By Maria Carrasco, NASFAA Staff Reporter

Thousands of borrowers have received bills from servicers with incorrect payment amounts after applying to the Saving on a Valuable Education (SAVE) repayment plan, the Biden administration's new income-driven repayment plan, multiple reports found.

As millions of federal student loan borrowers enter repayment for the first time in three years, The New York Times reported earlier this month that borrowers discovered that their monthly payments had been miscalculated, with higher amounts than what they would’ve originally owed. These miscalculations affected borrowers being transferred from the REPAYE payment plan to the newly rebranded SAVE plan.  

According to The New York Times, the Missouri Higher Education Loan Authority (MOHELA) used the 2022 poverty guidelines instead of 2023 poverty guidelines to calculate the payments. That caused around 280,000 borrowers to be given “modestly higher” payment amounts than what they would have owed.
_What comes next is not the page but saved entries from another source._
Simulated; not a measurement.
{"formula": "Ag4Au2In3", "space_group": "P-1", "property": "electric field gradients and quadrupole couplings", "method": {"name": "r²SCAN", "program": "dft", "known_error": "In our tests on 74 crystals, 83 quadrupole couplings of various elements lay typically 10% from the measured ones, and within 25% four times in five, though small ones can be far off."}, "notes": ["The gradients are for atoms at rest. Vzz is the tensor's principal value of largest size. A coupling is the size of eQVzz/h, for the isotope's tabulated quadrupole moment Q (Stone, IAEA, INDC(NDS)-0833, 2021). A site's number counts its element's sites in the structure's order. The gradients are calculated with harder PAW data than usual, which can change the gradients at elements other than Au by about a tenth.", "Spin–orbit coupling is left out, which can move the gradients at and beside Au and In. In our tests it moved some heavy elements' by next to nothing, and Bi's in Bi₂Se₃ by over half."], "caution": "Some of these results are doubtful; see the notes after them.", "structure": {"cell": {"a": 5.183, "b": 5.138, "c": 7.586, "alpha": 76.43, "beta": 81.14, "gamma": 60.1}, "sites": [["Ag", "2i", 0.0109, 0.2052, 0.334], ["Ag", "2i", 0.3293, 0.3344, 0.9957], ["Au", "2i", 0.3272, 0.1256, 0.6694], ["In", "1a", 0, 0, 0], ["In", "2i", 0.3406, 0.5306, 0.3338]], "relaxed_in": "r²SCAN", "starting_structure": "a calculated one from the Alexandria database"}, "values": {"sites": {"Ag1": {"Vzz_1e21_V_per_m2": 1.34, "asymmetry": 0.6}, "Ag2": {"Vzz_1e21_V_per_m2": -1.42, "asymmetry": 0.36}, "In1": {"Vzz_1e21_V_per_m2": 4.23, "asymmetry": 0.48, "isotope": "115In", "quadrupole_coupling_size_MHz": 79.0, "highest_NQR_line_MHz": 12.9}, "In2": {"Vzz_1e21_V_per_m2": -3.12, "asymmetry": 0.81, "isotope": "115In", "quadrupole_coupling_size_MHz": 58.2, "highest_NQR_line_MHz": 9.17}}}, "ground_state": {"method": "r²SCAN", "program": "dft", "energy_above_hull_meV_per_atom": 74, "magnetic_order": "none"}, "notes_on_the_results": {"notes": ["At Au, a coarser mesh of k-points changes the gradient by 9%.", "By Löwdin's projections, Au's d orbitals hold 9.71 electrons, and dxy + dx²−y² − (dxz + dyz)/2 − dz² is −0.02, with z along the axis of Vzz. These counts move charge from anions to cations, so they compare only between sites with like neighbours, and to about 0.03 electron. A positive imbalance makes Vzz more positive, but uneven p orbitals, which aren't counted, often outweigh it.", "At Ag1, Ag2, In1 and In2, a coarser mesh of k-points may change the gradient by up to a quarter, or by 0.04 × 10²¹ V/m² where it is small.", "Where the asymmetry is near 1, Vzz's sign and axis say little."]}, "run_times": {"this_property": ["r²SCAN single point with electric field gradients, 2 runs (9 atoms, 800 eV cutoff): 2.2 min (1,248 k-points) and 12 min (2,560 k-points) on 16 vCPUs (AMD EPYC).", "r²SCAN single point (9 atoms, 600 k-points): 32 s on 16 vCPUs (AMD EPYC).", "Together these used 4.0 vCPU-hours."]}}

the growth by assumption. A lack of deposition by the precursor alone, or a window's upper end, is therefore no sign that it's stable. In the other limit, if its carbon can also become graphite with no barrier, which may be too easy, the precursor alone first goes on depositing at 250 °C in rev-vdW-DF2. Only bare C atoms and chains become graphite, so any other fragments can jam the face, and delay that by over 100 K. AlCl3 or RhCl3 (which is assumed to be as volatile as RhI3) leaves as fast as its vapour pressure in the model allows at 475 to 575 °C in rev-vdW-DF2; 550 to 650 °C in r²SCAN+rVV10; 50 and 525 to 600 °C in optB88-vdW. That rate is an upper bound, and the pressure can be several powers of ten off, so any etching, onset or end of growth there is unsure. At 50 °C in rev-vdW-DF2; 100 to 150 °C in r²SCAN+rVV10; 75 to 100 °C in optB88-vdW; 50 °C in RPBE the cycles don't settle, but swing, and their mean is given. Such swings need the model's uniform layer, and may not be real. In rev-vdW-DF2 at 150 to 375 °C a dose converts or removes nearly all of the main solid in the one layer within reach, so with a deeper reach it might go on.", "rev-vdW-DF2": {"outcomes": {"50 to 75 °C": "growth, with solid C favoured; the co-reactant by itself, from the clean face, goes on depositing its own metal", "100 °C": "growth, off the film's composition, with solid C favoured; the co-reactant by itself, from the clean face, goes on depositing its own metal", "125 °C": "the cycles deposit an excess of the co-reactant's metal, off the film's composition, with solid C favoured; the co-reactant by itself, from the clean face, goes on depositing its own metal", "150 °C": "the cycles deposit an excess of the co-reactant's metal, off the film's composition, with solid C favoured; a dose converts or removes nearly all of the main solid within reach, so the amounts may depend on that assumed depth; the co-reactant by itself, from the clean face, goes on depositing its own metal", "175 to 375 °C": "unlimited growth, off the film's composition, with solid C favoured; a dose converts or removes nearly all of the main solid within reach, so the amounts may depend on that assumed depth; the co-reactant by itself, from the clean face, goes on depositing its own metal", "400 to 650 °C": "unlimited growth, off the film's composition, with solid C favoured; the co-reactant by itself, from the clean face, goes on depositing its own metal"}, "°C": [100, 150, 200, 250, 300, 350, 400], "Rh in a cycle": [0.78, 7.4, 38, 39, 46, 100, 200], "Al in a cycle": [14, 820, 18000, 190000, 1400000, 7000000, 11000000], "Rh from the precursor alone, with no sink for its carbon": [0, 0.0051, 0.0078, 0.26, 2.5, 27, 210], "Rh from the precursor alone, if its residues can form solids, and its carbon graphite, with no barrier": [0, 0.0051, 0.0078, 0.26, 2.5, 27, 210], "atoms from AlH3(N(CH3)3) alone, in one dose after a long one on the clean face": [24, 970, 18000, 190000, 1400000, 7000000, 11000000], "where_the_layer_swings_from_cycle_to_cycle_so_that_the_last_ones'_mean_is_given": "50 °C", "C left in broken ligands by its first dose": [0, 0, 0, 0, 0, 0, 0]}, "r²SCAN+rVV10": {"outcomes": {"50 to 100 °C": "no growth of RhAl, with solid C favoured", "125 to 175 °C": "growth, with solid C favoured; the co-reactant by itself, from the clean face, goes on depositing its own metal", "200 °C": "growth, off the film's composition, with solid C favoured; a dose converts or removes nearly all of the main solid within reach, so the amounts may depend on that assumed depth; the co-reactant by itself, from the clean face, goes on depositing its own metal", "225 to 425 °C": "unlimited growth, off the film's composition, with solid C favoured; a dose converts or removes nearly all of the main solid within reach, so the amounts may depend on that assumed depth; the co-reactant by itself, from the clean face, goes on depositing its own metal", "450 to 650 °C": "unlimited growth, off the film's composition, with solid C favoured; the co-reactant by itself, from the clean face, goes on depositing its own metal"}, "°C": [100, 150, 200, 250, 300, 350, 400], "Rh in a cycle": [0.018, 1.3, 23, 36, 37, 40, 77], "Al in a cycle": [0.03, 1.2, 46, 950, 11000, 82000, 470000], "Rh from the precursor alone, with no sink for its carbon": [0, 0, 0, 0.056, 0.28, 3.3, 30], "Rh from the precursor alone, if its residues can form solids, and its carbon graphite, with no barrier": [0, 0, 0, 0.056, 0.28, 3.3, 30], "atoms from AlH3(N(CH3)3) alone, in one dose after a long one on the clean face": [0, 1.8, 53, 970, 11000, 82000, 470000], "where_the_layer_swings_from_cycle_to_cycle_so_that_the_last_ones'_mean_is_given": "100 to 175 °C", "C left in broken ligands by its first dose": [0, 0, 0, 0, 0, 0, 0], "at_100_°C_where_the_cycles_give_no_growth": {"left_on_each_nm2": {"Al(N(CH3)3)*": 3.5, "Cl*": 2.6, "RhCl(CO)*": 2.3, "H*": 0.96}}}, "optB88-vdW": {"outcomes": {"50 °C": "growth, with solid C favoured; the co-reactant by itself, from the clean face, goes on depositing its own metal", "75 °C": "growth, off the film's composition, with solid C favoured; a dose converts or removes nearly all of the main solid within reach, so the amounts may depend on that assumed depth; the co-reactant by itself, from the clean face, goes on depositing its own metal", "100 °C": "growth, off the film's composition, with solid C favoured; the co-reactant by itself, from the clean face, goes on depositing its own metal", "125 °C": "the cycles deposit an excess of the co-reactant's metal, off the film's composition, with solid C favoured; a dose converts or removes nearly all of the main solid within reach, so the amounts may depend on that assumed depth; the co-reactant by itself, from the clean face, goes on depositing its own metal", "150 to 400 °C": "unlimited growth, off the film's composition, with solid C favoured; a dose converts or removes nearly all of the main solid within reach, so the amounts may depend on that assumed depth; the co-reactant by itself, from the clean face, goes on depositing its own metal", "425 to 650 °C": "unlimited growth, off the film's composition, with solid C favoured; the co-reactant by itself, from the clean face, goes on depositing its own metal"}, "°C": [100, 150, 200, 250, 300, 350, 400], "Rh in a cycle": [3.6, 34, 38, 39, 53, 110, 160], "Al in a cycle": [31, 3900, 64000, 610000, 3900000, 11000000, 11000000], "Rh from the precursor alone, with no sink for its carbon": [0.0055, 0, 0, 0.11, 1.3, 14, 100], "Rh from the precursor alone, if its residues can form solids, and its carbon graphite, with no barrier": [0.0055, 0, 0, 0.11, 1.3, 14, 100], "atoms from AlH3(N(CH3)3) alone, in one dose after a long one on the clean face": [120, 4000, 65000, 610000, 3900000, 11000000, 11000000], "where_the_layer_swings_from_cycle_to_cycle_so_that_the_last_ones'_mean_is_given": "50 to 100 °C", "C left in broken ligands by its first dose": [0, 0, 0, 0, 0, 0, 0]}, "RPBE": {"outcomes": {"50 to 100 °C": "growth, with solid C favoured; the co-reactant by itself, from the clean face, goes on depositing its own metal", "125 to 150 °C": "unlimited growth, off the film's composition, with solid C favoured; a dose converts or removes nearly all of the main solid within reach, so the amounts may depend on that assumed depth; the co-reactant by itself, from the clean face, goes on depositing its own metal", "175 to 300 °C": "unlimited growth, off the film's composition; a dose converts or removes nearly all of the main solid within reach, so the amounts may depend on that assumed depth; the co-reactant by itself, from the clean face, goes on depositing its own metal", "325 to 375 °C": "unlimited growth, off the film's composition, with solid C favoured; a dose converts or removes nearly all of the main solid within reach, so the amounts may depend on that assumed depth; the co-reactant by itself, from the clean face, goes on depositing its own metal", "400 to 500 °C": "unlimited growth, off the film's composition, with solid C favoured; the co-reactant by itself, from the clean face, goes on depositing its own metal", "525 to 650 °C": "unlimited growth, off the film's composition; the co-reactant by itself, from the clean face, goes on depositing its own metal"}, "°C": [100, 150, 200, 250, 300, 350, 400], "Rh in a cycle": [21, 38, 41, 40, 46, 57, 120], "Al in a cycle": [21, 990, 19000, 200000, 1400000, 7100000, 11000000], "Rh from the precursor alone, with no sink for its carbon": [0.029, 0.0051, 0.083, 0.96, 7.5, 35, 100], "Rh from the precursor alone, if its residues can form solids, and its carbon graphite, with no barrier": [0.029, 0.0051, 0.083, 0.96, 7.5, 35, 100], "atoms from AlH3(N(CH3)3) alone, in one dose after a long one on the clean face": [26, 1000, 19000, 200000, 1400000, 7100000, 11000000], "where_the_layer_swings_from_cycle_to_cycle_so_that_the_last_ones'_mean_is_given": "50 °C", "C left in broken ligands by its first dose": [0, 0, 0, 0, 0, 0, 0]}, "rev-vdW-DF2, if every adsorbate crowds every other": {"50 °C": "the cycles deposit an excess of the co-reactant's metal, with solid Al2O3 favoured; the co-reactant by itself, from the clean face, goes on depositing its own metal", "75 to 100 °C": "the cycles deposit an excess of the co-reactant's metal, with solid C favoured; the co-reactant by itself, from the clean face, goes on depositing its own metal", "125 °C": "the cycles deposit an excess of the co-reactant's metal; the co-reactant by itself, from the clean face, goes on depositing its own metal", "150 to 225 °C": "the cycles deposit an excess of the co-reactant's metal, off the film's composition; the co-reactant by itself, from the clean face, goes on depositing its own metal", "250 °C": "the cycles deposit an excess of the co-reactant's metal, off the film's composition; a dose converts or removes nearly all of the main solid within reach, so the amounts may depend on that assumed depth; the co-reactant by itself, from the clean face, goes on depositing its own metal", "275 °C": "unlimited growth, off the film's composition, with solid C favoured; a dose converts or removes nearly all of the main solid within reach, so the amounts may depend on that assumed depth; the co-reactant by itself, from the clean face, goes on depositing its own metal", "300 to 400 °C": "unlimited growth, off the film's composition; a dose converts or removes nearly all of the main solid within reach, so the amounts may depend on that assumed depth; the co-reactant by itself, from the clean face, goes on depositing its own metal", "425 to 650 °C": "unlimited growth, off the film's composition; the co-reactant by itself, from the clean face, goes on depositing its own metal"}, "rev-vdW-DF2, if a metal atom can join or leave the film with one halogen, as at a kink": {"50 to 75 °C": "growth, with solid C favoured; the co-reactant by itself, from the clean face, goes on depositing its own metal", "100 °C": "growth, off the film's composition, with solid C favoured; the co-reactant by itself, from the clean face, goes on depositing its own metal", "125 °C": "the cycles deposit an excess of the co-reactant's metal, off the film's composition, with solid C favoured; the co-reactant by itself, from the clean face, goes on depositing its own metal", "150 °C": "the cycles deposit an excess of the co-reactant's metal, off the film's composition, with solid C favoured; a dose converts or removes nearly all of the main solid within reach, so the amounts may depend on that assumed depth; the co-reactant by itself, from the clean face, goes on depositing its own metal", "175 to 375 °C": "unlimited growth, off the film's composition, with solid C favoured; a dose converts or removes nearly all of the main solid within reach, so the amounts may depend on that assumed depth; the co-reactant by itself, from the clean face, goes on depositing its own metal", "400 to 650 °C": "unlimited growth, off the film's composition, with solid C favoured; the co-reactant by itself, from the clean face, goes on depositing its own metal"}}, "one_simulated_cycle": {"about": "The mean of the last 26 of the 100 cycles, which swing, of rev-vdW-DF2's simulation at 50 °C, on each nm². Only the largest amounts are given.", "doses": [{"dose": "[RhCl(CO)2]2", "gases_given_off_less_taken_up": {"CO(g)": 0.33, "[RhCl(CO)2]2(g)": -0.083, "H2(g)": 0.054}, "left_after_its_purge": {"Al(N(CH3)3)*": 3.4, "RhCl(CO)*": 3.3, "H*": 0.8, "Cl*": 0.44}, "change_in_solids": {}}, {"dose": "AlH3(N(CH3)3)", "gases_given_off_less_taken_up": {"H2(g)": 0.28, "AlH3(N(CH3)3)(g)": -0.22, "N(CH3)3(g)": 0.22, "AlCl3(g)": 0.05, "AlHCl2(g)": 0.0085}, "left_after_its_purge": {"Al(N(CH3)3)*": 3.4, "RhCl(CO)*": 3.0, "H*": 0.91, "Cl*": 0.61, "Rh(CO)2*": 0.17}, "change_in_solids": {"RhAl(s)": 0.16}}]}, "simulated_window_up_to_400_°C": {"rev-vdW-DF2": "none", "r²SCAN+rVV10": "none", "optB88-vdW": "none", "RPBE": "none", "agreement": "No functional has one.", "rev-vdW-DF2, if every adsorbate crowds every other": "none", "rev-vdW-DF2, if a metal atom can join or leave the film with one halogen, as at a kink": "none"}}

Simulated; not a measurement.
{"material": "PdGa₅ on 4H-SiC(0001)", "family": "contacts to silicon carbide", "design": {"semiconductor": "4H-SiC", "face": "(0001)", "contact": "PdGa5"}, "name": "PdGa₅ on 4H-SiC(0001)", "semiconductor": "4H-SiC", "semiconductor_face": "(0001)", "contact": "PdGa5", "contact_structure": "relaxed from COD 1522867", "contact_space_group": "I4/mcm", "spin": "none, so any magnetic order is left out", "terminating_element": null, "segregated_element": null, "method": "Periodic cells of alternating semiconductor and contact, each with two interfaces and its own orientation of the contact, which takes the strain. The learned potential PET-MAD chose each cell's endings and arrangement. Our DFT code then relaxed all but the semiconductor's middle in r²SCAN (PAW, 480 eV). A barrier joins r²SCAN's Fermi level to the bulk's HSE06 band edges through the electrostatic potential in that middle, with spin–orbit coupling in the valence edge. It is the named face's, and the interface energy is the mean of that face's and the opposite one's. The interface energy is against the bulk semiconductor and the strained contact, whose strain energy is the learned potential's, at the chemical potentials given, which are in the middle of any range that is left free, and against the pure element for any added atoms. That with no reservoir has each cell at the potentials that favour it least, of those that the two crystals allow. A relaxation has settled once its forces are under 0.12 eV/Å and the next step promises under 0.03 eV, or once they are under 0.35 eV/Å and two steps have gained under 0.03 eV.", "check_against_measurements": {"summary": "This method failed its comparison with measurements on such contacts. Against 8 published barriers of cleanly laid or reacted contacts on bare 6H-SiC, it was 0.39 eV off (root mean square), and 0.18 eV too high on average. Seven more, on oxygen-covered 3C-SiC, were 0.71 eV too low. Over all 15, the difference between two contacts was 0.51 eV off, which is worse than the 0.41 eV of predicting none, and had the right sign in only 12 of 23 pairs that differ by 0.2 eV or more. Most compounds, and interface energies, are unchecked. The calculated gaps are 0.11 to 0.14 eV under the measured ones in Hara's thesis (Kyoto University). So these values are this method's, and aren't known to be a real contact's.", "properties": {}}, "notes": ["with one cell, the barrier is that of the arrangement found, and another search could give a different one", "on this polar face the barrier is rough, as the potential's slope in the semiconductor's middle is followed in a straight line to the face", "every interface is clean and at 0 K; the search lets the outer 3 to 4 Å of each crystal mix, which for a reactive metal can take up most or all of the contact, as that may be only 11 Å thick", "the search is short and can miss the lowest arrangement, and the barriers have no image lowering or band bending", "the k-mesh is shifted to leave out the zone's centre, so states at a band's very edge aren't sampled; a negative barrier means that the Fermi level lies in the band, and its size is rough", "VASP supplied the band edges' small steps from the k-mesh to the true extrema, and the spin–orbit shift", "the search could add or remove outer atoms, so the element that meets the contact needn't be the one that usually ends this face"], "electron_barrier_eV": 1.46, "hole_barrier_eV": 1.68, "hse06_band_gap_eV": 3.14, "interface_energy_J_per_m2": 1.4, "interface_energy_with_no_reservoir_J_per_m2": 1.46, "values_are": "means over the cells", "cells_without_a_result": 0, "barrier_standard_error_eV": 0.27, "barrier_standard_error_is": "from the 0.27 eV by which such a contact's cells usually scatter", "chemical_potentials_against_the_elements_eV": {"Si": -0.36, "C": -0.36, "Pd": -0.66, "Ga": -0.13}, "cells": [{"contact_face": "(103)", "contact_strains_percent": [-1.8, -4.4], "area_angstrom2": 65.5, "formula": "C72Ga41Pd9Si72", "electron_barrier_eV": 1.46, "hole_barrier_eV": 1.68, "interface_energy_J_per_m2": 1.4, "rough_electron_barrier_at_the_opposite_face_eV": 2.38, "k_mesh": [4, 4, 1], "largest_force_eV_per_angstrom": 0.088, "relaxation_settled": true, "thickest_mixed_layer_angstrom": 0.0, "contact_atoms": 50, "contact_atoms_over_3.6_angstrom_from_the_semiconductors": 33, "structure_from_the_learned_potential": {"lattice_angstrom": [[-6.152, 0.0, 0.0], [3.076, -10.655, 0.0], [-1.552, -2.748, 36.076]], "species": ["Ga", "Pd", "Ga", "Ga", "Ga", "Ga", "Ga", "Pd", "Pd", "Ga", "Ga", "Ga", "Ga", "Ga", "Ga", "Ga", "C", "C", "C", "C", "C", "C", "C", "C", "Si", "Si", "Si", "Si", "Si", "Si", "Si", "Si", "C", "C", "C", "C", "C", "C", "C", "C", "Si", "Si", "Si", "Si", "Si", "Si", "Si", "Si", "C", "C", "C", "C", "C", "C", "C", "C", "Si", "Si", "Si", "Si", "Si", "Si", "Si", "Si", "C", "C", "C", "C", "C", "C", "C", "C", "Si", "Si", "Si", "Si", "Si", "Si", "Si", "Si", "C", "C", "C", "C", "C", "C", "C", "C", "Si", "Si", "Si", "Si", "Si", "Si", "Si", "Si", "C", "C", "C", "C", "C", "C", "C", "C", "Si", "Si", "Si", "Si", "Si", "Si", "Si", "Si", "C", "C", "C", "C", "C", "C", "C", "C", "Si", "Si", "Si", "Si", "Si", "Si", "Si", "Si", "C", "C", "C", "C", "C", "C", "C", "C", "Si", "Si", "Si", "Si", "Si", "Si", "Si", "Si", "C", "C", "C", "C", "C", "C", "C", "C", "Si", "Si", "Si", "Si", "Si", "Si", "Si", "Si", "Pd", "Ga", "Ga", "Ga", "Ga", "Ga", "Ga", "Pd", "Ga", "Ga", 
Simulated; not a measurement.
{"formula": "Al2O3", "space_group": "Pna2_1", "property": "Seebeck coefficient against doping and temperature", "of": {"carriers": "electrons"}, "method": {"name": "Boltzmann equation at a constant relaxation time, on HSE06's bands with spin–orbit coupling, as our own script fitted them to its levels and r²SCAN's", "program": "The DFT code and BoltzTraP2 26.3.1"}, "notes": ["BoltzTraP2 interpolated the bands from 89 k-points that symmetry leaves distinct, and misses further points near the edges by about 1 meV.", "Each mass is that of one parabolic band with as many electrons and the same conductivity or Seebeck coefficient.", "The values without an axis are for grains of all orientations side by side.", "While one sign of carrier conducts, the coefficient depends on how the relaxation time changes with energy, and not on its length. The second set of values has scattering in proportion to the density of states, which in doped crystals missed measurements by more, nearly always falling short, and sometimes had the wrong sign.", "The highest power factor is sought among the dopings of 10¹⁷ to 10²¹ per cm³ that give the coefficient the carriers' own sign, and leave the Fermi level within 0.5 eV of the gap.", "Doping only moves the Fermi level in the static crystal's bands, which is crude at 10²¹ per cm³. Phonon drag and polarons are left out, and whether the crystal can be so doped or so heated isn't calculated.", "The remaining notes are on the crystal's structure and ground state.", "A real form can lie above another if it is made at high pressure or temperature. DFT can also misrank two forms, as r²SCAN puts rutile above anatase, and hcp Co above bcc.", "The gap in r²SCAN is typically 20 to 30% too narrow, by our tests."], "caution": "Some of these results are doubtful; see the notes after them.", "structure": {"cell": {"a": 4.837, "b": 8.312, "c": 8.937}, "sites": [["Al", "4a", 0.1732, 0.0305, 0], ["Al", "4a", 0.1837, 0.66, 0.0098], ["Al", "4a", 0.1861, 0.346, 0.7881], ["Al", "4a", 0.177, 0.3476, 0.2007], ["O", "4a", 0.0204, 0.8243, 0.1288], ["O", "4a", 0.0216, 0.4881, 0.6353], ["O", "4a", 0.0186, 0.1685, 0.1411], ["O", "4a", 0.1567, 0.6686, 0.3742], ["O", "4a", 0.157, 0.999, 0.4054], ["O", "4a", 0.1567, 0.3388, 0.3997]], "relaxed_in": "r²SCAN", "starting_structure": "a measured one from the Crystallography Open Database"}, "values": {"net_doping_per_cm3": [1e+18, 1e+19, 1e+20, 1e+21], "seebeck_coefficient_microvolt_per_K": {"300 K": [-370, -182, -54, null], "600 K": [-460, -266, -101, null], "900 K": [-513, -317, -139, null]}, "seebeck_coefficient_with_scattering_by_density_of_states_microvolt_per_K": {"300 K": [-321, -142, -34, null], "600 K": [-412, -220, -68, null], "900 K": [-464, -269, -99, null]}, "seebeck_coefficient_by_axis_microvolt_per_K": {"a": {"300 K": [-370, -183, -54, null], "600 K": [-460, -266, -101, null], "900 K": [-514, -318, -140, null]}, "b": {"300 K": [-370, -182, -54, null], "600 K": [-460, -266, -101, null], "900 K": [-514, -318, -140, null]}, "c": {"300 K": [-370, -182, -54, null], "600 K": [-460, -265, -100, null], "900 K": [-513, -317, -139, null]}}, "conductivity_over_relaxation_time_1e18_per_ohm_m_s": {"300 K": [0.073, 0.72, 6.9, null], "600 K": [0.071, 0.71, 6.8, null], "900 K": [0.069, 0.69, 6.7, null]}, "conductivity_over_relaxation_time_by_axis_1e18_per_ohm_m_s": {"a": {"300 K": [0.074, 0.74, 7.0, null], "600 K": [0.072, 0.72, 6.9, null], "900 K": [0.071, 0.7, 6.8, null]}, "b": {"300 K": [0.073, 0.72, 6.9, null], "600 K": [0.071, 0.71, 6.8, null], "900 K": [0.069, 0.69, 6.7, null]}, "c": {"300 K": [0.071, 0.71, 6.7, null], "600 K": [0.069, 0.69, 6.6, null], "900 K": [0.068, 0.67, 6.5, null]}}, "fermi_level_above_the_conduction_band_bottom_eV": {"300 K": [-0.04, 0.03, 0.2, null], "600 K": [-0.15, -0.02, 0.19, null], "900 K": [-0.27, -0.08, 0.17, null]}, "conductivity_mass_in_electron_masses": {"300 K": [0.39, 0.39, 0.41, null], "600 K": [0.4, 0.4, 0.41, null], "900 K": [0.41, 0.41, 0.42, null]}, "seebeck_mass_in_electron_masses": {"300 K": [0.38, 0.38, 0.39, null], "600 K": [0.39, 0.39, 0.39, null], "900 K": [0.39, 0.39, 0.4, null]}, "highest_power_factor_over_relaxation_time_1e10_W_per_m_K2_s": {"300 K": 2.6, "600 K": 7.2, "900 K": 13}, "doping_at_that_power_factor_per_cm3": {"300 K": 2e+19, "600 K": 6e+19, "900 K": 1e+20}, "seebeck_coefficient_at_that_power_factor_microvolt_per_K": {"300 K": -129, "600 K": -131, "900 K": -132}, "gap_of_these_bands_eV": 7.0}, "ground_state": {"method": "r²SCAN", "program": "dft", "energy_above_hull_meV_per_atom": 25, "magnetic_order": "none"}, "notes_on_the_results": {"notes": ["The bands are r²SCAN's, corrected by a fit to HSE06's own levels at 38 k-points. Near the edges the fit misses a point that is left out of it by about 3 meV, on average.", "The bands have a gap of 7.00 eV, against a gap of 5.99 eV in r²SCAN with spin–orbit coupling.", "Within 0.3 eV of their bottom, the conduction bands have minima at Γ (one valley).", "A null Seebeck coefficient at one doping is where the Fermi level would lie over 0.5 eV beyond the gap, which wasn't calculated.", "The remaining notes are on the crystal's structure and ground state.", "The crystal lies 25 meV per atom above another structure of this formula, a measured one (COD 2300448) in space group R-3c."], "on_the_method": {"known_error": "In our only tests with gaps over 1 eV in r²SCAN, on three oxides and TiCoSb, whose gaps reach 2.2 eV, it fell short of all 14 measured coefficients, typically by a third."}}, "run_times": {"this_property": ["r²SCAN+SOC single point with band energies, 5 runs (40 atoms, 24 k-points): from 30 s (bands at 8 k-points) to 75 s (bands at 49 k-points) on 16 vCPUs (AMD EPYC), summing to 4.0 min.", "Gaussian-process model of a hybrid's correction to the bands, 3 runs: 1 to 2 s each on 4 vCPUs (AMD EPYC), summing to 4 s.", "HSE06+SOC single point with band energies, 4 runs (40 atoms, 12 k-points, light settings): from 2.6 min (bands at 6 k-points) to 3.9 min (bands at 9 k-points) on 32 vCPUs (AMD EPYC), summing to 12 min.", "BoltzTraP2, band interpolation and Boltzmann transport (40 atoms, 32 bands, 89 irreducible k-points): 5 s on 4 vCPUs (AMD EPYC).", "BoltzTraP2, band interpolation and search for valleys (40 atoms, 32 bands, 89 irreducible k-points): 2 s on 4 vCPUs (AMD EPYC).", "Together these used 7.7 vCPU-hours."]}}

Under the new SAVE plan, the amount of income protected from payments rose to 225% of the federal poverty guideline. 

Additionally, the Department of Education (ED) said there were discrepancies in some borrowers’ payment amounts from ED’s standard review process in September. That led some servicers to audit borrowers’ files regarding calculations made to family size, income, or marital status, and as a result, some borrowers’ payments were too high and a “very small number” of borrowers were “charged too little,” The New York Times reported. 

Borrowers affected were notified about their correct payment amount, according to ED. And those who paid too much will be offered a refund, The New York Times reported. 

ED originally estimated 420,000 borrowers were affected by the erroneous billing issue, according to The Washington Post. But POLITICO reported on Monday that after an internal review, the department believed that about 305,000 federal student loan borrowers were affected. 

“While we regret any error, the Department is working closely with student loan servicers to ensure that they are providing borrowers the information they need and holding servicers accountable when they do not,” an Education Department spokesperson told POLITICO. “Because of the Department’s stringent oversight efforts and ability to quickly catch these errors, servicers are being held accountable and borrowers will not have payments due until these mistakes are fixed.”  

Scott Buchanan, the executive director of the Student Loan Servicing Alliance, told The New York Times that “most of the current issues had been addressed” and that servicers were upgrading their computer systems to handle more requests online.

“When you make big changes in the midst of resumption — including transferring people into a new repayment program that is far more complicated than the last one — there will be challenges and pockets of borrowers where we have to do manual work,” Buchanan told The New York Times.

Buchanan also told The Hill that loan servicers have “overcome bugs in the system that are giving borrowers incorrect payment information.

“I think most of the transition we’ve had to do operationally and systemically [has] gone reasonably well,” Buchanan told The Hill.  “I think there have been some challenges in terms of sort of conversion of accounts to the SAVE plan.”

Due to long wait times to reach servicer representatives by phone, NASFAA recommends that borrowers and financial aid administrators ensure the information they’re looking for is not on studentaid.gov, or their own loan servicer’s website before reaching out to servicers. We also recommend communicating by email or using live chat features, rather than contacting their servicer’s call center. This will help reduce phone call waiting time for borrowers who must speak with a representative.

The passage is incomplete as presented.